Friday, 27 June 2025

BEATS OF LOVE 

155. Steady Weather LP by Torn Sail

I'M SORT of mystified by the one policy obsessives. Through Christine's e-mail, I helped get my labour MP to actually vote against the Terminally Ill Adults (End of Life) Bill,  but it still went through.

Now, hearing a whiff that the tories or reform will repeal it, she's now asked me to pressure them to a manifesto commitment. Like those two parties will ever comprehend human experience. Fuck politics, I'm still processing Ma's sudden death, whilst the missus attends a prearranged funeral, so I'm feeling out of sorts. 



Thank God for a bit of sunburst and a timely reminder from Huw that he was hosting a listening party for Torn Sail's third album Steady Weather. Huw has unwittingly helped me cope with life because he should be much more popular. If he has the grace to persevere with not being, then I can persevere with the trials and tribulations of my life. I ponder the reasons for him not being and can only find the hazy intensity of the music and an uncompromising approach isn't hitting folk immediately. It says a lot about the modern music listener.

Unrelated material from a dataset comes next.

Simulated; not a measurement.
{"formula": "NaGaS2", "space_group": "I-42d", "property": "band gap", "method": {"name": "HSE06, without phonons or spin–orbit coupling, but for the values that name the coupling", "program": "dft", "known_error": "In our tests on 150 semiconductors to which it gave 1 to 4 eV, HSE06 missed the measured gap by 0.3 eV on average, and was up to about 1 eV too narrow in ionic ones."}, "structure": {"cell": {"a": 6.329, "c": 9.085}, "sites": [["Na", "4a", 0, 0, 0], ["Ga", "4b", 0, 0, 0.5], ["S", "8d", 0.3129, 0.25, 0.125]], "relaxed_in": "r²SCAN", "starting_structure": "a calculated one, made by putting other elements into a structure from the Materials Project or the Crystallography Open Database and relaxing it with the learned potential PET-OMat"}, "values": {"band_gap_eV": 3.8, "gap_type": "direct", "valence_top_at": "Γ", "conduction_bottom_at": "Γ", "least_direct_gap_eV": 3.8, "band_gap_with_spin_orbit_eV": 3.79}, "ground_state": {"method": "r²SCAN", "program": "dft", "energy_above_hull_meV_per_atom": 0, "band_gap_eV": 3.28, "magnetic_order": "none"}, "notes_on_the_results": {"notes": ["The gap with spin–orbit coupling is HSE06's, less the 0.01 eV that the coupling takes from the gap in r²SCAN on this structure."]}, "run_times": {"this_property": ["HSE06 single point with band energies (8 atoms, 3×3×3 k-mesh, bands at 2 k-points): 17 s on 16 vCPUs (AMD EPYC).", "r²SCAN+SOC single point with band energies (8 atoms, 75 k-points, with a search for the band edges over many further k-points): 18 s on 16 vCPUs (Intel Xeon).", "Together these used 9.3 vCPU-minutes.", "Of these, the runs added for a study of the band edges with spin–orbit coupling (methods run: r²SCAN+SOC) used 4.8 vCPU-minutes.", "A calculation may also rest on runs that weren't added for it."]}}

Nick Drake needed future listeners to become much more popular, and maybe Torn Sail does. Thankfully, Murray Scott is carrying on evangelizing where I left off and whilst the listening party was intimate, everyone seemed blown away. I was in the back garden and everything was swaying gently in perfect harmony with the mesmerizing guitars. Huw had conceived his three LPs as far back as 2019 and he made the third sound darker when discussing it, like a massive divergence. Thankfully, it's as warm and sunlit as it is, sprawling and epic. I won't badger on coz everyone knows I love this band, other than to say not a guitar strum is unnecessary.

I'm still sort of mystified by Torn Sail. Mystified why they aren't much more popular coz they're still amazing and fully comprehend human experience.  





Wednesday, 25 June 2025

BEATS OF LOVE 

154. Ma

SO LUCKY, I had two selfless mothers so quick to love and so slow to judge. Brillant paradigms of how to live life fully. Religious yet liberal-minded, they made fairer and better choices than the rest of us and had a value system that earned respect. 

Despite their family commitments, they were both charitable. Not questioning why someone needs help, but questioning how they can help. My mother was the lynchpin of my UK family. Without her, we have channeled a more worrying nature, eroding trust and untying the bonds between us. 

The missus' mother 'Ma' was the lynchpin of my  Nigerian family and its wider community. She came to our wedding in November, imparting her wisdom to us in a short window of time whist freezing her socks off. I saved her from a hard fall when she lost her footing on the elevator in Next, but she saved our marriage by instilling the same strength of the spirit as my mother.


With her sad passing, I instantly feel privileged to have had Ma in my life. I'm mindful of the massive vacuum she leaves behind and the worrying nature of the remaining family. Like my mother, she lent an ear to every family member, and either resolved problems or supported us through difficulties. Despite their fleeting help to family members recovering from alcoholism or gunshot wounds, they would both rather have been celebrating the birth of a child. They both did it with a smile and elegance, despite knowing the heartache of widowhood. It's a strength and resilience that I don't see in myself or any other family members.

I will forever regret not flying us all out to Lagos to reunite when Ma was in the health to travel. It's pretty telling that every Sunday she asks after mother's surviving partner. Only on Sunday we were describing the care home he has just moved into. I wish I wasn't keener on playing records than staying on the phone longer. Like me, the missus has lost her mother and best friend and I suspect, like me, all her siblings have too. The pain makes her vulnerable and I can see the child in her, which hurts me. 

I just pray Ma has found perfect peace and the rest of us can honour her memory by giving more and receiving less.